Draw out every line with the word "single" from the listing below.
------------------------------------
{"compound": "1T-titanium diselenide", "system": "at 2 GPa", "method": "GGA-PBE", "theoretical band gap [eV]": 0.0, "experiment": "TiSe2 (1T, normal (undistorted) phase, P-3m1) at ambient pressure: band gap = 0.08 eV (single crystal, ARPES)"}
{"compound": "cuprite copper(I) oxide", "method": "GGA-PBE", "theoretical band gap [eV]": 0.5, "experiment": "band gap = 2.17 eV (cuprite)"}
{"compound": "defect chalcopyrite manganese thiogallate", "method": "PW91", "theoretical band gap [eV]": 1.2, "experiment": "band gap = 3.47 eV (single crystal, in the basal plane, spectroscopic ellipsometry)"}
{"compound": "monoclinic GaAlB2N4", "space_group": "Cm", "system": "-3% uniaxial strain along [001]", "method": "PBE0@PBE", "theoretical band gap [eV]": 6.1}
{"compound": "Hf3ZrO8", "space_group": "P-4m2", "method": "HSE06@PBE", "theoretical band gap [eV]": 6.4}
{"compound": "rhombohedral MgGeSSe", "space_group": "R3m", "method": "GGA-PBEsol", "theoretical band gap [eV]": 0.8}
{"compound": "4H-ZnS", "space_group": "P63mc", "system": "started as P63mc (form 1)", "method": "TPSS", "theoretical band gap [eV]": 2.4, "experiment": "band gap = 3.85 eV (4H)"}
{"compound": "monoclinic AlInGa2Zn2O8", "space_group": "Pm", "system": "-1.5% uniaxial strain along [100]", "method": "HSE06@PBE", "theoretical band gap [eV]": 3.4}
{"compound": "TiSiC2", "space_group": "R3m", "system": "-1% uniaxial strain along [0001]", "method": "GGA-PBEsol", "theoretical band gap [eV]": 1.2}
{"compound": "orthorhombic tin(II) sulfide", "space_group": "Pnma", "method": "HSE", "theoretical band gap [eV]": 1.1, "experiment": "band gap = 1.1 eV"}
{"compound": "Ga8P3As5", "space_group": "P2", "method": "HSE", "theoretical band gap [eV]": 1.9}
{"compound": "tetragonal NiAgIn4", "space_group": "I422", "system": "+1% biaxial strain in the (001) plane, other dimensions held", "method": "RPBE", "theoretical band gap [eV]": 0.0}
{"compound": "SnGeO4", "space_group": "Cmmm", "system": "+1% biaxial strain in the (001) plane, other dimensions held", "method": "PBE0@PBE", "theoretical band gap [eV]": 3.3}
{"compound": "cubic RhPtCuAl", "space_group": "F-43m", "method": "GGA-PBE", "theoretical band gap [eV]": 0.0}
{"compound": "monoclinic Hf3W3C5", "space_group": "Cm", "system": "+1.5% biaxial strain in the (001) plane, other dimensions held", "method": "GGA-PBEsol", "theoretical band gap [eV]": 0.0}
{"compound": "tetragonal NaLaMn2O6", "space_group": "P4/mmm", "system": "spins ferromagnetic", "method": "GGA-PBEsol", "theoretical band gap [eV]": 0.0}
------------------------------------
SOLVED EXERCISE:
{"compound": "1T-titanium diselenide", "system": "at 2 GPa", "method": "GGA-PBE", "theoretical band gap [eV]": 0.0, "experiment": "TiSe2 (1T, normal (undistorted) phase, P-3m1) at ambient pressure: band gap = 0.08 eV (single crystal, ARPES)"}
{"compound": "defect chalcopyrite manganese thiogallate", "method": "PW91", "theoretical band gap [eV]": 1.2, "experiment": "band gap = 3.47 eV (single crystal, in the basal plane, spectroscopic ellipsometry)"}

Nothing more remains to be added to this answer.